▶ _EXERCISE INSTRUCTIONS_
1/ According to the article about Trevor Bailey, who was his first cricket mentor?
2/ List every series against Australia in which the article about Trevor Bailey says he was on the winning side.
--- SELECTED EXTRACT Enclosed Below ---
England's steely lynchpin
The sobriquet of "Barnacle" was fitting for Trevor Bailey, a cricketer who thrived in adversity. It brought about a typically droll touch of self-deprecating banter. "That suited me," said Bailey "as I enjoyed batting more when the pressure was on. Having found myself cast as a born stonewaller, I eventually began to believe it - it appealed to my sense of humour."
Cricket for Bailey, who has died in tragic circumstances at the age of 87, was always characterised by a Churchillian-style steel, playing to win whenever possible but defiant against the odds when defeat threatened. He was England's lynchpin throughout the glory days of the 1950s. Doug Insole, a close friend and colleague since their days together at Cambridge and a long-standing observer of the game, ranks Bailey second only to Ian Botham as the best English allrounder since the Second World War.
Bailey played in five series against Australia and was three times on the winning side - in the 1953, 1954-55 and 1956 series. Bailey had woven his dreams of England versus Australia, with Larwood and Bradman as his heroes, in garden cricket at his home in Westcliff. When a little older, he cycled to Southend as a boy to watch the Australians in 1938. Ten years later he was a member of the Essex side that bowled the Australians out in a day, also at Southend, but conceded 700 runs in a riot of big hitting. It was salutary lesson that Bailey never forgot, either as a bowler or batsman, in the hostile cauldron of Ashes cricket.
In his sporting infancy Bailey moved lightly on the stepping stones to a distinguished career. He was prolific as a schoolboy cricketer at Dulwich College and captained the Public Schools. At 14, his talents were so evident that his first cricket mentor and preparatory school headmaster, Denys Wilcox, considered that he had the ability to become a first-class cricketer.
--- End of Enclosed SELECTED EXTRACT ---
--- MATERIAL SUPPLIED Enclosed Below ---
DFT results

At the PBEsol level, CaMg2 (P63/mmc) shows a N(E) within ~0.4 eV of EF of 0.665 states/eV per atom.
According to LDA, the (11-20) surface of HfNbN2 (P-3m1) (7.5 Å film) has an average nearest-neighbor distance ⟨dNN⟩ of 2.104 Å, a separation of the film's two opposite outermost atomic planes of 6.071 Å and a shortest nearest-neighbor distance of 1.994 Å.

DFT results

[HSE06] trigonal Ba3OS2 in P-3m1, [1-100] axis strained by +2.4%, remaining dimensions unchanged: mean nearest-neighbour (NN) spacing = 3.018 Å, shortest S–X distance (X in the first shell) = 3.156 Å, maximum distance from S to its first-shell neighbors = 3.171 Å
[PBEsol] cubic SrZrF6 in Fm-3m (remark: doubtful): orientationally averaged effective hole mass (harmonic average) = 5.896 m0
[HSE06] tetragonal ScPd2Cu in I4/mmm: mean density of states in a window of roughly ±0.2 eV centred on EF = 0.254 states/eV per atom, average band velocity magnitude at EF = 8.263 10⁵ m/s
[mBEEF] cubic K2SnH6 in Fm-3m: orientationally averaged effective hole mass (harmonic average) = 1.072 m0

DFT results

r2SCAN+U gives spinel magnesium manganese(III) oxide (I4_1/amd) a ρ_calc of 4.30 g/cc and a decomposition energy (negative if stable) of -9 meV/atom.
r2SCAN meta-GGA predicts that V2SCl2 (R3m) has a ρ_calc of 3.45 g/cc, a decomposition energy (negative if stable) of 3 meV/atom and a cohesive energy of 4.53 eV/atom.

N1 Ta1 Zr1 in P4/nmm | DFT-LDA | DOS near EF (about ±0.2 eV): 0.705 states/eV per atom
Al2 Hf1 in P6/mmm | GGA-PBEsol | lowest q = 0 optical phonon frequency ν_opt (minus sign if imaginary): 141.8 1/cm
InSbO3 in R3m, at 1.5 GPa | GGA-PBEsol | lowest q = 0 optical phonon frequency ν_opt (minus sign if imaginary): 120.0 1/cm | relative permittivity εr (electronic contribution, averaged over directions): 4.604 | orientationally averaged refractive index in the long-wavelength limit: 2.146 | double refraction (ne − no): -0.083
Ag1 Ba1 Cu1 S4 V1 in C2 | r²SCAN | crystal density: 4.440 g/cm^3 | mean distance to the closest neighbouring atom: 2.377 angstrom | lattice parameter a: 9.472 angstrom | lattice parameter b: 8.130 angstrom | c-axis lattice parameter: 6.344 angstrom | interaxial angle β in the conventional cell: 131.7 degrees
B4 Ni1 Zr1 in Cmmm | GGA-PBEsol (remark: without LO-TO splitting) | ω_max(Γ): 994 1/cm
Cu2 O2 Pb1 in C2/c | HISS | calculated bandgap: 2.38 eV [experimental value: band gap 1.7 eV (powder, optical measurement)]
TmBi2O4Br in P4/mmm, +1.5% biaxial strain in the (001) plane | HSE | magnetization M: 0.25 μB/atom
Ag2 O7 P2 in C2/m | r²SCAN (remark: doubtful: the gap is so narrow that the bands may be crossed or inverted) | calculated bandgap: 0.05 eV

Simulation summary

When the (11-20) surface plane of Na1 S2 Sc1 (space group #166) (7.4 Å thick film) is calculated with HISS, the theoretical E_g is 3.7 eV.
Simulation summary

According to HSE06, MnPt4CoNi3 (Imm2) (+3% biaxial strain in the (001) plane) has a calculated band gap of 0.00 eV.
Experiment gives NbTe2 (C2/m) a = 19.39, b = 3.64, c = 9.38 Å (powder, X-ray diffraction, on the paper's own axes). Experiment gives unstrained NbTe2 (C2/m) a density of 7.62 g/cm³. At the r2SCAN level, monoclinic NbTe2 (C2/m) (+4.5% biaxial strain in the (010) plane) shows a unit cell dimension a of 15.73 Å, a b of 3.634 Å, a lattice parameter c of 10.04 Å, a theoretical density of 6.505 g/cm³, a mean nearest-neighbour (NN) spacing of 2.761 Å and a shortest bond length from Te to its first coordination sphere of 2.696 Å.
As measured, CdS (F-43m) has a volume of 24.81 Å³/atom (diffraction). At the HSE06 level, B1 CdS shows a mean atomic volume of 20.3 A^3/atom.
At the LAK level, BiInKCs (R3m, #160) shows an effective mass of electrons of 0.56 m_e.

lone chromium (Cr) atom on free-standing pristine monolayer h-BN, lattice stretched 4% in both in-plane directions, where the adatom comes to rest by r2SCAN+rVV10 → Q_B(Cr) 0.13 e, Hirshfeld magnetic moment of Cr 5.58 μ_B, total spin moment of the cell 6 μ_B, shortest Cr–N interatomic distance 2.50 Å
Formula; Symmetry; Method; Result
ordered Ba₀.₇₅Sr₀.₂₅Si₂; R32; rSCAN; theoretical energy of the lowest unoccupied state relative to the highest occupied state 0.169 eV
ordered Sc₀.₇₅Al₀.₂₅N; R3̄m; PBEsol; theoretical energy of the lowest unoccupied state relative to the highest occupied state 0.115 eV
Ga3Al2InN3P3; P31m; LDA; theoretical energy of the lowest unoccupied state relative to the highest occupied state 0.000 eV
α-NaFeO2-type SrHfN2; R-3m; PBEsol; "theoretical energy of the lowest unoccupied state relative to the highest occupied state 0.169 eV; theoretical largest Eg near the Fermi energy 0.229 eV"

Simulation summary

Formula, Space group, Case, Functional, Remark, Result
TiBe3, "R-3m, #166", -, PBE, -, volume 10.2 Å^3/atom
Al3O4F, "P-1, #2", (0001)-oriented surface, "HSE06, with the vacuum from r²SCAN+rVV10", -, ionization energy (HSE06) 10.03 eV; HSE06 electron affinity 1.76 eV
YInF6, "Amm2, #38", -, r2SCAN, -, crystal density 5.80 g/cm³
CsAuTiSe3, "Cmcm, #63", -, r²SCAN+rVV10, the magnetic order is undecided, max. atomic moment 0.14 Bohr magnetons; magnetization 0.01 T; modulus of the electron spin polarization P(EF) 49 %; energy gain of the FM state over the most stable alternative spin configuration 2.2 meV per magnetic atom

Simulation summary

| formula | symmetry | method | remark | result |
|---|---|---|---|---|
| ordered Y2S2.5Te0.5 | C2/m, no. 12 | DFT-PBEsol | - | bulk modulus 38 GPa |
| Mg2Sc2Cu4B | I4/mmm, no. 139 | PET-OMat-S (machine-learned potential) | without LO-TO splitting | highest phonon wavenumber at q = 0 (without LO–TO splitting) 554 cm^-1 |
[ωB97M-V/SMD//B3LYP-D4] intermediate in the aqueous cleavage of the Si-O bond of Si(CH2Cl)(OH)2-OSiH3 (a cluster model of a low-k film or a silane's monolayer) by HF2⁻, 3 further explicit waters, etchant at 1 mol/L, associative path; at this point: adduct: WBI of the Si–O bond to the leaving group = 0.59, central Si atomic charge (IAO) = 1.80 e, IAO-derived partial atomic charge on the O being displaced = -1.04 e, new-bond Si–F Wiberg index = 0.41
[ωB97M-V/SMD//B3LYP-D4] first intermediate in the aqueous cleavage of the Si-O bond of Si(OH)2F-OSiH3 (a cluster model of SiO2) by water (helped by H3PO4), 3 further explicit waters, etchant at 1 mol/L, associative path; at this point: adduct: WBI of the Si–O bond to the leaving group = 0.70, central Si atomic charge (IAO) = 1.94 e, IAO-derived partial atomic charge on the O being displaced = -1.02 e
[ωB97M-V/SMD//B3LYP-D4] the first transition state in the aqueous cleavage of the Si-O bond of Si(OH)F2-OSiH3 (a cluster model of SiO2) by water (helped by ethylenediamine), 3 further explicit waters, etchant at 1 mol/L, associative path; at this point: Si-O forms and H transfer: WBI of the Si–O bond to the leaving group = 0.67, central Si atomic charge (IAO) = 1.93 e, IAO-derived partial atomic charge on the O being displaced = -1.03 e, Si-O WBO (bond being formed) = 0.35
[ωB97M-V/SMD//B3LYP-D4] first transition state in the aqueous cleavage of the Si-O bond of Si(OH)3-OB(OH)3⁻ (a cluster model of borosilicate glass) by HF with H3O⁺, 3 further explicit waters, etchant at 1 mol/L, its parts already together, associative path; at this point: Si-F forms: WBI of the Si–O bond to the leaving group = 0.73, central Si atomic charge (IAO) = 1.91 e, IAO-derived partial atomic charge on the O being displaced = -0.88 e, Si-F WBO (bond being formed) = 0.27
[ωB97M-V/SMD//B3LYP-D4] fourth transition state in the aqueous cleavage of the Si-O bond of Si(OSi(OH)3)F2-OSi(OH)3 (a cluster model of SiO2) by F⁻, 3 further explicit waters, etchant at 1 mol/L, associative path; at this point: H transfer: WBI of the Si–O bond to the leaving group = 0.56, central Si atomic charge (IAO) = 1.92 e, IAO-derived partial atomic charge on the O being displaced = -1.04 e
[ωB97M-V/SMD//B3LYP-D4] first transition state in the aqueous cleavage of the Si-O bond of Si(OH)2F-OSi(OH)3 (a cluster model of SiO2) by water (helped by acetic acid), 3 further explicit waters, etchant at 1 mol/L, associative path; at this point: Si-O forms: WBI of the Si–O bond to the leaving group = 0.73, central Si atomic charge (IAO) = 1.96 e, IAO-derived partial atomic charge on the O being displaced = -1.02 e, Si-O WBO (bond being formed) = 0.20
[ωB97M-V/SMD//B3LYP-D4] second intermediate in the aqueous cleavage of the Si-O bond of Si(OH)3-OAl(OH)2(H2O) (a cluster model of a silicate of Al) by HF2⁻, 3 further explicit waters, etchant at 1 mol/L, associative path; at this point: adduct: WBI of the Si–O bond to the leaving group = 0.44, central Si atomic charge (IAO) = 1.92 e, IAO-derived partial atomic charge on the O being displaced = -0.89 e, new-bond Si–F Wiberg index = 0.49
[ωB97M-V/SMD//B3LYP-D4] second transition state in the aqueous cleavage of the Si-O bond of Si(OH)3-OSiH3 (a cluster model of SiO2) by acid hydrolysis with H3O⁺, 1 further explicit water, etchant at 1 mol/L, associative path; at this point: Si-O breaks and H transfer: WBI of the Si–O bond to the leaving group = 0.20, central Si atomic charge (IAO) = 1.93 e, IAO-derived partial atomic charge on the O being displaced = -0.84 e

scandium digermanide (ScGe2) (space group #63), Ga(Ge) (next to 2 Ge and 6 Sc), substituted fraction x = 1/36 / r²SCAN / average DOS within approximately ±0.4 eV of the Fermi level 0.399 states/eV per atom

- monoclinic Na$_2$AlInSi$_4$O$_{12}$ (C2, #5): mBJ electron effective mass 0.54 mₑ
- HfSnSe$_4$, two-dimensional (2D) nanosheet: DFT (LDA) E$_f$ -0.73 eV per atom
- trigonal Ga$_3$AlAs$_4$ (P3m1, #156), pressurized to 1 GPa: DFT-PBE average volume per atom 23.5 A^3/atom
- rhombohedral CoAlO$_3$ (R-3, #148): GW (G0W0 from PBE) theoretical VBM–CBM gap 2.34 eV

DFT results

At the r2SCAN level, K2PdRhF6 (space group I4/m) shows a cell volume per atom of 15.1 Å³/atom. At the vdW-DF3-opt2 level, Au₃AgO₄ (space group C2/m) shows an interlayer slip barrier per unit area of 1.55 meV Å⁻² and an interlayer sliding barrier (at the harder gap if there are two) of 1.55 meV Å⁻². At the r2SCAN level, Ti6Si2B (space group P-62m) shows a formation enthalpy of -0.69 eV per atom. At the RPBE level, osmium dioxide (space group I4/m) (compare: structure) shows a V_RPBE of 11.98 Å³/atom and a RPBE enthalpy of formation ΔHf at 0 K of -0.651 eV per atom. In the lab, OsO2 (P42/mnm) shows a volume of 10.75 Å³/atom (diffraction) and a formation enthalpy of -1.018 eV/atom (298 K, Kubaschewski thermochemical tables). According to r²SCAN+rVV10, Gd4N3Br3 (space group C2/m) has a total magnetic moment per atom of 2.80 Bohr magnetons per atom. According to r²SCAN+U, RuTiMn₂O₆ (space group Ibca) has a formation enthalpy of -2.16 eV per atom. According to PBE, GdMg2Pd (space group Cmcm) has a largest site-resolved magnetic moment of 6.99 μB, a μ_0M_s of 0.00 T, an abs(P(EF)) of 0.0 % and a ferromagnetic stabilization energy relative to the lowest competing magnetic order of -6 meV per magnetic atom. At the PBE level, IrSn₂CsS₆ (space group P3̄1m) shows a mass density of 4.04 g/cm3 and an E_coh of 3.97 eV per atom. According to r2SCAN, Hg₁₃Cs₃ (space group Fm3̄m) has a cell volume per atom of 39.8 Å³/atom. According to HSE06 with spin-orbit coupling, BiSiS₃ (space group P2₁/c) has an offset of the lowest direct bandgap above the fundamental bandgap (HSE06 hybrid functional with spin–orbit interaction) of 0.09 eV and a HSE06 band gap reduction due to spin-orbit coupling of 0.36 eV. At the an optimally tuned hybrid (PBE-based) level, rubidium tetrafluoroborate (space group I4₁/amd) shows a tuned percentage of short-range HF exchange of 49.0 % and a spread of the Wannier function used for tuning of 1.28 Å². According to r²SCAN+D4, phosphorus trichloride (space group P1̄) has a total magnetic moment per atom of 0.00 Bohr magnetons per atom. According to r²SCAN+rVV10, TlAuS (space group Cmcm) has a total magnetic moment per atom of 0.00 Bohr magnetons per atom. According to HSE06, Mg₃La₂Sb₄ (space group P3̄m1) has a calculated VBM–CBM gap of 0.65 eV. According to r2SCAN, CsCo₂P₂O₈ (space group I4̄) has a calculated minimum vertical gap between the valence and conduction bands of 0.07 eV. At the HSE06 level, CsGaS2 (space group C2) shows a calculated minimum vertical gap between the valence and conduction bands of 3.55 eV. At the r2SCAN level, caesium telluride (space group Fm3̄m) shows a mass density of 3.63 g/cm3, a decomposition energy ΔEd (compound minus competing phases) of -167 meV per atom and an E_coh of 2.45 eV per atom. Measurements on Cs2Te (Pnma) find a density of 4.3 g/cm³ (pycnometric). At the HSE06 level, layered LCO shows a calculated minimum vertical gap between the valence and conduction bands of 4.32 eV. At the r2SCAN level, TcCuAc₂O₆ (space group P1̄) shows a formation enthalpy of -2.56 eV per atom. According to r2SCAN, Al₅Au₂AgLa₂ (space group Ibam) has a calculated VBM–CBM gap of 0.00 eV. According to r²SCAN+rVV10, Ag3TeBr (space group R3) has a cell volume per atom of 24.7 Å³/atom. According to r2SCAN, magnesium bromate (space group P2₁) has a mass density of 3.56 g/cm3, a decomposition energy ΔEd (compound minus competing phases) of 132 meV per atom and an E_coh of 2.92 eV per atom. At the r²SCAN+rVV10 level, Ba₂K₂OTe₂ (space group I4/mmm) shows a mass density of 4.16 g/cm3, a decomposition energy ΔEd (compound minus competing phases) of 54 meV per atom and an E_coh of 3.92 eV per atom. According to r2SCAN, SnMgNa₂ (space group F4̄3m) has a total magnetic moment per atom of 0.00 Bohr magnetons per atom.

Calculated properties

a-InGaZnO₄ (low density, 4.75 g/cc), O atom (bonded to 2 In and 1 Zn; 3.89 Å from the defect) at an O vacancy holding one H (charge +1; as H on metal; the missing O was bonded to 2 In and 1 Ga; nearest metals Ga at 1.7 Å, In at 2.1 Å, Zn at 3.3 Å, In at 3.4 Å and In at 3.6 Å) by r2SCAN (remark: such values missed their lab check; a learned potential made the glass; includes a lasting rearrangement of the glass) -> ¹⁷O QCC (C_Q) 5.47 MHz, electric field gradient asymmetry parameter 0.51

orthorhombic Mo2Ti2CN in Imm2 | PET-MAD-S 1.6 (machine-learned potential) | bulk elastic modulus: 213 GPa
tetragonal Ru4Nb4CN3 in I4mm | PET-OMat-S (machine-learned potential) | bulk elastic modulus: 277 GPa
orthorhombic Zn5Ni in Amm2 | r2SCAN meta-GGA | bulk elastic modulus: 119 GPa
tetragonal NiHfGe2 in P4/nmm | MACE-MPA-0 (machine-learned potential) | bulk elastic modulus: 123 GPa
trigonal ZnCaO2 in P3121 | DFT (PBEsol) | bulk elastic modulus: 111 GPa
cubic Ir3Cr in Pm-3m | DFT (PBEsol) | bulk elastic modulus: 348 GPa
hexagonal CoIrTa in P63/mmc | MACE-MPA-0 (machine-learned potential) | bulk elastic modulus: 320 GPa
monoclinic AlGa3PN2As in Pm | PET-OMAD-S (machine-learned potential) | bulk elastic modulus: 111 GPa
Sc6RuCo in I4/mmm | r2SCAN meta-GGA (remark: doubtful) | bulk elastic modulus: 74 GPa
tetragonal CaCs2Cl2I2 in I4/mmm | PET-OMat-S (machine-learned potential) | bulk elastic modulus: 13 GPa
orthorhombic Ir3Ru3ZrHf2Sc3 in Imm2 | r2SCAN meta-GGA | bulk elastic modulus: 192 GPa
orthorhombic AuV5 in Cmmm | MACE-MPA-0 (machine-learned potential) | bulk elastic modulus: 165 GPa
tetragonal Ta2TiHfGe2 in I4mm | DFT (PBEsol) | bulk elastic modulus: 163 GPa
Au3Ag2In in P2/m | PET-OMAD-S (machine-learned potential) (remark: doubtful) | bulk elastic modulus: 119 GPa
orthorhombic Bi3Hf in Cmcm | PET-OMat-S (machine-learned potential) | bulk elastic modulus: 55 GPa
Sc3GeTe2 in C2/c | DFT (PBEsol) | bulk elastic modulus: 73 GPa
tetragonal Co2RhFe in I-4m2 | PET-OMat-S (machine-learned potential) | bulk elastic modulus: 138 GPa
monoclinic Mo3S4Te2 in Cm | r²SCAN+rVV10 | bulk elastic modulus: 50 GPa
hexagonal FeMn5 in P-6m2 | PET-OMat-S (machine-learned potential) | bulk elastic modulus: 148 GPa
tetragonal ZnPd6Si in I4/mmm | PET-OMat-S (machine-learned potential) | bulk elastic modulus: 160 GPa
tetragonal Al5AgTi4 in P4/mmm | EAM (force field) | bulk elastic modulus: 72 GPa
MgScTiS4 in Imma | SevenNet-0 (machine-learned potential) | bulk elastic modulus: 68 GPa
NbCu2 in I4/mmm | DFT (PBEsol) | bulk elastic modulus: 175 GPa
orthorhombic lithium tetraselenophosphate (Li3PSe4) in Pmn21 | DFT (PBEsol) | bulk elastic modulus: 27 GPa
--- End of Enclosed MATERIAL SUPPLIED ---
▶ _RESULTS_
1/ Denys Wilcox

2/ 1953, 1954-55 and 1956